Pianist and singer Louise Rose is likely well-known to anyone who has attended a music performance at the Edgewater Hall in the past, but for those who haven’t heard of her before, she promises a truly one-of-a kind experience.
“I really don’t have a show,” Rose said. “There are only ideas, thoughts and feelings I want to share with those who have honoured me with an invitation to spend some time in their midst.”
On Sunday, May 20 at 2 p.m., Rose makes a return to the hall she helped open 16 years ago. Rose, who writes and performs all completely original music, said she “declared” to her family in 1948 that she wanted to be a piano player and singer when she was four years old. By the age of eight, she was conducting her grandfather’s church choir and went on to receive a bachelor of music education from Temple University. Rose then continued her studies at the Harvard School of Divinity and was later ordained as a Baptist minister.
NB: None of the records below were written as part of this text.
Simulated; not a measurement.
{"formula": "LiHgPO4", "space_group": "I-4", "property": "refractive index and optical absorption", "method": {"name": "r²SCAN by independent particles, moved to HSE06's gap, without excitons, local fields, phonons or spin–orbit coupling", "program": "dft", "known_error": "In our tests on 54 crystals with direct gaps over 1.2 eV, it missed the refractive index measured below the gap by 3% on average, while Abbe numbers were about a quarter too high, and absorption near the edge was often only half the measured."}, "notes": ["If p, d or f levels of Hg form a band edge, spin–orbit coupling mixes them, which can brighten a weak or forbidden transition, though not one that parity forbids.", "The onsets share the error of HSE06's gap. In our tests on 150 semiconductors to which it gave 1 to 4 eV, HSE06 missed the measured gap by 0.3 eV on average, and was up to about 1 eV too narrow in ionic ones.", "The remaining notes are on the crystal's structure and ground state.", "The gap in r²SCAN is typically 20 to 30% too narrow, by our tests."], "caution": "The crystal's structure or ground state is in some doubt; see the notes after the results.", "values": {"refractive_index_at_long_wavelengths": 1.73, "electronic_permittivity": 2.98, "refractive_index_at_589_nm": 1.76, "refractive_index_at_589_nm_by_polarisation": {"across c": 1.77, "along c": 1.74}, "birefringence_at_long_wavelengths": 0.027, "birefringence_at_589_nm": 0.028, "abbe_number": 33, "onset_of_direct_absorption_at_1_per_μm_eV": 4.5, "onset_above_band_gap_eV": 0.81, "onset_of_direct_absorption_at_10_per_μm_eV": 5.0, "direct_absorption_at_589_nm_per_μm": 0, "efficiency_of_an_ideal_solar_cell_0.5_μm_thick_by_direct_absorption_percent": 0.0}, "structure": {"cell": {"a": 5.029, "c": 7.509}, "sites": [["Li", "2a", 0, 0, 0], ["Hg", "2b", 0, 0, 0.5], ["P", "2c", 0, 0.5, 0.25], ["O", "8g", 0.1525, 0.2965, 0.1344]], "relaxed_in": "r²SCAN", "starting_structure": "a calculated one from the Alexandria database"}, "ground_state": {"method": "r²SCAN", "program": "dft", "energy_above_hull_meV_per_atom": 23, "magnetic_order": "none"}, "notes_on_the_results": {"notes": ["Every transition is moved up by 1.23 eV, which makes the least direct gap 4.46 eV, as in HSE06. The band gap in HSE06 is 3.69 eV, and without phonons nothing is absorbed between the two.", "The transition across r²SCAN's least direct gap, at Γ, is weak: its Kane energy 2|p|²/m is 0.31 eV, as a mean over polarisations (0.47 across c and 0.00 along c). That is summed over the 2 transitions within about 0.03 eV of the lowest. The first transition at that point whose mean Kane energy is 1 eV or more lies 0.32 eV higher.", "Up to 11 eV, the mean ε₂, smoothed by 0.1 eV, has peaks of 3.1 at 5.8 eV, 1.6 at 6.9 eV and 3.3 at 10.6 eV.", "The remaining notes are on the crystal's structure and ground state.", "The crystal lies 23 meV per atom above another structure of this formula, a measured one (COD 4128030) in space group P-42_1m."]}, "run_times": {"this_property": ["HSE06 single point with band energies, 2 runs (7 atoms, 5×5×5 k-mesh): 8 s (bands at 1 k-point) and 10 s (bands at 5 k-points) on 16 vCPUs (AMD EPYC).", "r²SCAN single point with independent-particle optics (7 atoms, 6×6×6 k-mesh, 48 bands, k·p interpolation between the k-points): 26 s on 4 vCPUs (Intel Xeon).", "r²SCAN single point with independent-particle optics (7 atoms, 6×6×6 k-mesh, 1 k-point for the optics, 12 empty bands): 11 s on 4 vCPUs (Intel Xeon).", "Together these used 7.3 vCPU-minutes."]}}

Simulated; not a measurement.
{"formula": "PtZn2Al6", "space_group": "Immm", "property": "surface energy and work function", "of": {"face": "(1 0 0)", "termination": "PtZn2Al6, with PtZn2Al6 at 2.08 Å beneath it as cut"}, "method": {"name": "r²SCAN on a slab", "program": "dft", "known_error": "In our r²SCAN tests, work functions were 0.2 eV too low on average and up to 0.7 (37 faces of 16 crystals), and five elements' mean surface energies within 21% of measurement; compounds' are untested."}, "notes": ["The surface stress is rough: in our test on one face of a metal, it went from 0.8 to 1.9 N/m with the mesh and the thickness.", "The cut breaks 16.2 Al–Al (2.93 to 2.98 Å), 10.8 Zn–Al (2.56 Å) and 5.4 Pt–Al (2.55 Å) bonds per nm², for the two new faces together.", "The slab is bare and stoichiometric. A learned potential (PET-OMat) chose its cut and starting positions, from which r²SCAN relaxed it. A reconstruction may have been missed, and no other thickness was tried.", "The values leave out spin–orbit coupling."], "values": {"surface_energy_J_per_m2": 1.29, "work_function_eV": 4.5, "tensile_surface_stress_averaged_over_directions_N_per_m": 1.5, "outer_atoms_move_out_from_slab_middle_A": {"Pt": -0.1, "Al": {"least": -0.07, "greatest": 0.03}, "Zn": 0.11}}, "structure": {"cell": {"a": 4.166, "b": 5.91, "c": 12.523}, "sites": [["Pt", "2a", 0, 0, 0], ["Zn", "4i", 0, 0, 0.3324], ["Al", "4h", 0, 0.2524, 0.5], ["Al", "8l", 0, 0.2485, 0.1646]], "relaxed_in": "r²SCAN", "starting_structure": "a guess, made by putting other elements into another crystal's structure, and relaxing or resizing it with learned potentials", "slab": {"atoms": 45, "thickness_A": 10.4, "surface_cell": {"a": 5.91, "b": 12.52, "gamma": 90.0}}}, "ground_state": {"method": "r²SCAN", "program": "dft", "energy_above_hull_meV_per_atom": 0, "magnetic_order": "none"}, "run_times": {"this_property": ["The learned potential PET-OMat, first guess at the structure, which DFT may not use (9 atoms): 10 s on 4 vCPUs (Intel Xeon).", "The learned potential PET-OMat, screening and relaxations of candidate slabs, 4 runs (at most 112 atoms): from 35 s (1 face) to 6.2 min (14 faces) on 16 vCPUs, summing to 9.9 min.", "r²SCAN relaxation in a fixed cell, 3 runs (cell with vacuum): from 16 s (27 atoms, 63 k-points, 4 steps) to 65 s (54 atoms, 25 k-points, 5 steps) on 16 vCPUs (AMD EPYC), summing to 1.7 min.", "r²SCAN single point, 6 runs: from 20 s (27 atoms, 130 k-points, cell with vacuum) to 2.1 min (54 atoms, 56 k-points, cell with vacuum) on 16 vCPUs, summing to 5.2 min.", "Together these used 4.5 vCPU-hours.", "These runs were for 3 cuts of its faces together."]}}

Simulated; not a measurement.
{"formula": "ZrRu6Al5", "space_group": "Immm", "property": "Mössbauer parameters", "of": {"nucleus": "99Ru"}, "method": {"name": "r²SCAN", "program": "dft", "known_error": "In our tests its isomer shifts missed 11 measured ones by 0.06 mm/s on average, of a range of 1.9."}, "notes": ["The parameters are for atoms at rest. Velocities are for the γ ray of 89.4 keV. The coupling is eQVzz, for the excited level's tabulated quadrupole moment Q of +231 mb (Stone, IAEA, INDC(NDS)-0833, 2021). A site's number counts its element's sites in the structure's order.", "The isomer shift is against Ru metal, from the density at the nucleus by a straight line that is fitted to the measured shifts of 11 sites. Four of those are complex ions, which we calculated in salts of our own choice. We haven't compared this nucleus's calculated couplings with measured ones."], "values": {"sites": {"Ru1": {"isomer_shift_mm_per_s": -0.33, "quadrupole_coupling_mm_per_s": 0.1, "Vzz_1e21_V_per_m2": 1.32, "asymmetry": 0.22, "Vzz_axis": "along a"}, "Ru2": {"isomer_shift_mm_per_s": -0.38, "quadrupole_coupling_mm_per_s": 0.07, "Vzz_1e21_V_per_m2": 0.93, "asymmetry": 0.06, "Vzz_axis": "along its bonds to Al and Zr"}}, "mean_isomer_shift_mm_per_s": -0.37}, "structure": {"cell": {"a": 4.296, "b": 6.075, "c": 12.846}, "sites": [["Zr", "2a", 0, 0, 0], ["Ru", "4h", 0, 0.2362, 0.5], ["Ru", "8l", 0, 0.2569, 0.171], ["Al", "2d", 0.5, 0, 0.5], ["Al", "4i", 0, 0, 0.3311], ["Al", "4j", 0.5, 0, 0.165]], "relaxed_in": "r²SCAN", "starting_structure": "a calculated one from the Alexandria database"}, "ground_state": {"method": "r²SCAN", "program": "dft", "energy_above_hull_meV_per_atom": 4, "magnetic_order": "none"}, "notes_on_the_results": {"notes": ["At Ru1, a coarser mesh of k-points changes the quadrupole coupling by 0.02 mm/s.", "At Ru2, a coarser mesh of k-points changes the quadrupole coupling by 0.01 mm/s.", "By Löwdin's projections, Ru1's d orbitals hold 7.57 electrons, and dxy + dx²−y² − (dxz + dyz)/2 − dz² is −0.02, with z along the axis of Vzz; Ru2's d orbitals hold 7.56 electrons, and dxy + dx²−y² − (dxz + dyz)/2 − dz² is −0.04, with z along the axis of Vzz. These counts move charge from anions to cations, so they compare only between sites with like neighbours, and to about 0.03 electron. A positive imbalance makes Vzz more positive, but uneven p orbitals, which aren't counted, often outweigh it."]}, "run_times": {"this_property": ["r²SCAN single point with electric field gradients (12 atoms, 1,125 k-points): 13 s on 16 vCPUs (AMD EPYC).", "r²SCAN single point with electric field gradients (12 atoms, 540 k-points): 22 s on 4 vCPUs (AMD EPYC).", "r²SCAN single point (12 atoms, 540 k-points): 30 s on 4 vCPUs (AMD EPYC).", "Together these used 6.9 vCPU-minutes."]}}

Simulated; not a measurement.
{"formula": "SrRuIn4", "space_group": "Pmma", "property": "orbital make-up of the electronic states", "method": {"name": "r²SCAN, with Löwdin's projections of the states", "program": "our DFT code", "known_error": "In our tests on 61 crystals, our DFT code and VASP agreed within 0.05 eV on a centre and 1 point on a share nine times in ten, but another choice of orbitals often changes a share by 10 to 60% of itself, and typically moves a centre by 0.1 eV, or by 0.3 for an early metal's d and 0.7 for a metal's p."}, "notes": ["Our DFT code projects the states on free atoms' orbitals, made orthogonal by Löwdin's method, and our own script averages over energy, so counts and shares are approximate.", "A shell's centre is the mean energy of the middle 80% of its filled states, over all its element's atoms, and its marks are the means around their 10% and 90% points. Its count includes its share of the bonds, so a formally empty shell has one too.", "Energies are from the Fermi level, and states are counted down to −12 eV, or −17 for In 5s and In 5p. A shell may have gaps between its marks, so its centre is a mean and needn't be a level. Weight in a distant band can pull a mark far out, and the centre too.", "Densities of states are of both spins, and are converged to about 5%, except beside narrow peaks and in dips. Those at the Fermi level are averaged over about 0.1 eV, so beside a steep edge they take in its tail.", "The rest of the states lies in shells that aren't named, such as most elements' outer s, or in no orbital, as between the atoms. Most metals' empty p shells aren't projected on, so their neighbours' counts and shares take in part of that weight.", "The empty d shell of Sr is projected on for the shares, and not for the counts.", "The d shell of Sr is wide enough to take in part of the neighbours' states, so its weight at the Fermi level can be too high.", "These states are calculated without spin–orbit coupling, which would split In 5p."], "structure": {"cell": {"a": 8.641, "b": 4.371, "c": 7.739}, "sites": [["Sr", "2e", 0.25, 0, 0.3897], ["Ru", "2e", 0.25, 0, 0.8104], ["In", "2a", 0, 0, 0], ["In", "2f", 0.25, 0.5, 0.0537], ["In", "4j", 0.0702, 0.5, 0.6915]], "relaxed_in": "r²SCAN", "starting_structure": "a calculated one from the Alexandria database"}, "values": {"filled_shells": {"Ru 4d": {"electrons_per_atom": 7.6, "centre_eV": -1.67, "lower_mark_eV": -3.5, "upper_mark_eV": -0.5}, "In 5s": {"electrons_per_atom": 1.2, "centre_eV": -5.38, "lower_mark_eV": -8.3, "upper_mark_eV": -2.1}, "In 5p": {"electrons_per_atom": 2.1, "centre_eV": -2.73, "lower_mark_eV": -6.9, "upper_mark_eV": -0.4}}, "states_at_the_fermi_level_per_eV_per_atom": 0.61, "mean_states_per_eV_per_atom_in_ranges_from_the_fermi_level": {"−1.5 to 0 eV": 0.74, "−0.3 to 0 eV": 0.63, "0 to 0.3 eV": 0.47, "0 to 1.5 eV": 0.31}, "shares_at_the_fermi_level_percent": {"In 5p": 49, "Ru 4d": 32, "Sr 4d": 11, "In 5s": 5, "the rest": 4}, "states_at_the_fermi_level_per_eV_per_atom_of_its_element": {"Sr 4d": 0.4, "Ru 4d": 1.16, "In 5s": 0.041, "In 5p": 0.44}}, "ground_state": {"method": "r²SCAN", "program": "our DFT code", "energy_above_hull_meV_per_atom": 70, "magnetic_order": "none"}, "notes_on_the_results": {"notes": ["Within 1.5 eV of the Fermi level the density of states, per eV and atom and averaged over about 0.1 eV, is highest (1.14) at the lower end of that range. Within 1.5 eV of the Fermi level it is lowest (0.17) at +0.75 eV."]}, "run_times": {"this_property": ["Our DFT code, r²SCAN single point with density of states, 2 runs (12 atoms, 160 k-points, 1,080-point k-mesh for the density of states): 45 to 48 s each on 16 vCPUs (AMD EPYC).", "Of these, the runs added for the analysis of the shells (methods run: r²SCAN) used 12 vCPU-minutes.", "Of these, the runs added for the analysis of the Fermi level (methods run: r²SCAN) used 13 vCPU-minutes.", "A calculation may also rest on runs that weren't added for it."]}}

“Music, for me, is the metaphor for life… it explains the inexplicable,” Rose said. “Singing in a choir is one of the most wholesome team sports in the world in that everyone on the team contributes to the outcome, and, no matter what the outcome, everyone wins.”
Not one to be tied down to one profession, Rose also worked with committees on anti-racism as the years went on and has served as Victoria’s special ambassador for the United Nation’s Children’s Education Fund. At various other times, she has also been a police officer and a sociology teacher. Her music is described as a mix of jazz, blues and gospel, and she has studied and worked with such names as Aretha Franklin, Oscar Peterson, Ray Charles and Leonard Bernstein.
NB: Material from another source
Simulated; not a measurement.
{"formula": "RbI", "space_group": "Fm-3m", "property": "sound speeds, the Debye temperature, and rough estimates of the thermal conductivity", "method": {"name": "Christoffel's equation for sound, starting from the crystal as relaxed in LAK", "program": "VASP 6.6.1", "run_in": "LAK", "by_quantity": ["Debye temperature, longitudinal speed of sound, transverse speed of sound: LAK, from the elastic constants"], "in_general": "The elastic constants, from strained cells in the ground state's own method, give the speeds and the Debye temperature. Cahill's model gives the conductivity of a glass, and Slack's formula a rough one for the crystal, with no scattering calculated and the anharmonicity guessed from Poisson's ratio. In our test on 51 measured crystals, with r²SCAN's elastic constants, Slack's was typically off by a factor of 2.6, either way. The ground state's own program gives the stresses. Our own scripts fit the elastic constants to them, and apply the published formulas."}, "structure": {"cell": {"a": 7.35}, "sites": [["Rb", "4a", 0, 0, 0], ["I", "4b", 0.5, 0.5, 0.5]], "relaxed_in": "LAK", "starting_structure": "a measured one from the Crystallography Open Database"}, "values": {"longitudinal_sound_speed_of_a_polycrystal_in_km/s": 2.48, "shear_sound_speed_of_a_polycrystal_in_km/s": 1.32, "Debye_mean_of_the_sound_speeds_in_km/s": 1.36, "highest_sound_speed_in_any_direction_in_km/s": 3.11, "lowest_sound_speed_in_any_direction_in_km/s": 0.91, "acoustic_impedance_of_a_polycrystal_in_MRayl": 8.8, "Debye_temperature_from_the_elastic_constants_in_K": 110, "least_lattice_thermal_conductivity_at_300_K_by_Cahill's_model_in_W/(m_K)": 0.21, "lattice_thermal_conductivity_at_300_K_by_Slack's_formula_in_W/(m_K)": 1.1}, "notes_on_the_results": {"notes": ["Sound, from the elastic constants by VASP's LAK: in a polycrystal 2.48 km/s lengthwise and 1.32 in shear, from a bulk modulus of 13.6 GPa, a shear modulus of 6.2 GPa and a density of 3.55 g/cm³. Its acoustic impedance is 8.8 MRayl.", "The three waves' speeds in km/s are 3.11, 0.91 and 0.91 along a. Over all directions they range from 0.91 to 3.11.", "Debye temperature: 110 K, from a mean speed of 1.36 km/s, which is over the single crystal's directions and weights the slowest waves most.", "Cahill's model gives 0.21 W/(m K) at 300 K for the conductivity that its lattice would have as a glass, which is roughly the least that it could have.", "Slack's formula gives 1.1 W/(m K) at 300 K, for 2 atoms in the primitive cell and a Grüneisen parameter of 1.79, which is only guessed from Poisson's ratio, 0.30. No scattering of phonons was calculated."]}, "run_times": {"this_calculation": ["The learned potential PET-OMat, finite-difference Hessian to precondition DFT's relaxation, 2 runs (2 atoms): 1 s each on 4 vCPUs (AMD EPYC).", "VASP, LAK relaxation in a fixed cell for the elastic constants, 2 runs (2 atoms, 6×6×6 k-mesh, 1 step): 74 to 75 s each on 4 vCPUs (AMD EPYC).", "Together these used 10 vCPU-minutes."]}}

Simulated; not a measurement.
{"formula": "ScAlSi", "space_group": "Cmcm", "property": "plasma frequency and Fermi velocity", "method": {"name": "r²SCAN", "program": "The DFT code and BoltzTraP2 26.3.1", "known_error": "In our tests on 28 metals, its plasma frequencies missed the measured ones by 13% in the median and were mostly too high, most of all in the magnets Fe and FeSn, at 1.7 and 2.6 times the measured."}, "notes": ["BoltzTraP2 interpolated the bands from 345 irreducible k-points. The sums over the Fermi surface are at 300 K, without spin–orbit coupling. The plasma frequency is Drude's, unscreened. All electrons are taken to have one mean free path λ, which isn't calculated. Correlations that make electrons heavier are left out."], "values": {"plasma_frequency_eV": 4.14, "rms_fermi_velocity_1e5_m_per_s": 6.07, "resistivity_times_mean_free_path_1e-16_ohm_m2": 18.8, "lowest_plasma_frequency_eV": 3.22, "highest_plasma_frequency_eV": 4.75, "resistivity_times_mean_free_path_along_best_axis_1e-16_ohm_m2": 13.3, "resistivity_times_mean_free_path_along_worst_axis_1e-16_ohm_m2": 28.9}, "structure": {"cell": {"a": 3.889, "b": 9.689, "c": 5.472}, "sites": [["Sc", "4c", 0, 0.3058, 0.25], ["Al", "4a", 0, 0, 0], ["Si", "4c", 0, 0.6066, 0.25]], "relaxed_in": "r²SCAN", "starting_structure": "a calculated one, made by putting other elements into a structure from the Materials Project or the Crystallography Open Database and relaxing it with the learned potential PET-OMat"}, "ground_state": {"method": "r²SCAN", "program": "dft", "energy_above_hull_meV_per_atom": 11, "magnetic_order": "none"}, "notes_on_the_results": {"notes": ["The plasma frequency is 4.75 eV along a, 4.30 along c and 3.22 along b, with a root mean square of 4.14. On their own k-mesh, these sums have 0.31 states per eV and atom at the Fermi level.", "The resistivity times λ is 13.3 × 10⁻¹⁶ Ω m² along a, 20.0 along c and 28.9 along b, with a harmonic mean of 18.8."]}, "run_times": {"this_property": ["r²SCAN single point with band energies (6 atoms, 400 k-points, bands at 136 k-points): 9 s on 4 vCPUs (AMD EPYC).", "r²SCAN single point with band energies, 2 runs (6 atoms, 400 k-points): 6 s (bands at 345 k-points) and 7 s (bands at 320 k-points) on 16 vCPUs (AMD EPYC).", "BoltzTraP2, band interpolation and Boltzmann transport, 2 runs (6 atoms, 4 bands): 6 s (136 irreducible k-points) and 10 s (345 irreducible k-points) on 4 vCPUs (AMD EPYC).", "Together these used 5.1 vCPU-minutes."]}}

“They call her a force of nature,” said Barry Moore, of the Columbia Valley Music and Festivals Association. “She’s got this tremendous voice, and passion for life… I just like the strength of her voice, she’s very emphatic and emotive when she sings.”
Moore has been in part responsible for putting together many of the Edgewater concerts over the years and with the recent news that the grand piano in the hall would be moving to Christ Church Trinity in Invermere, this is likely one of the last shows the Edgewater Community Hall will be able to put on in the foreseeable future.
“My perception of what I do is anything but a performance,” Rose said. “What I do is share what is personal and meaningful to me, with the belief that what is personal and meaningful to me is mutual on some level.”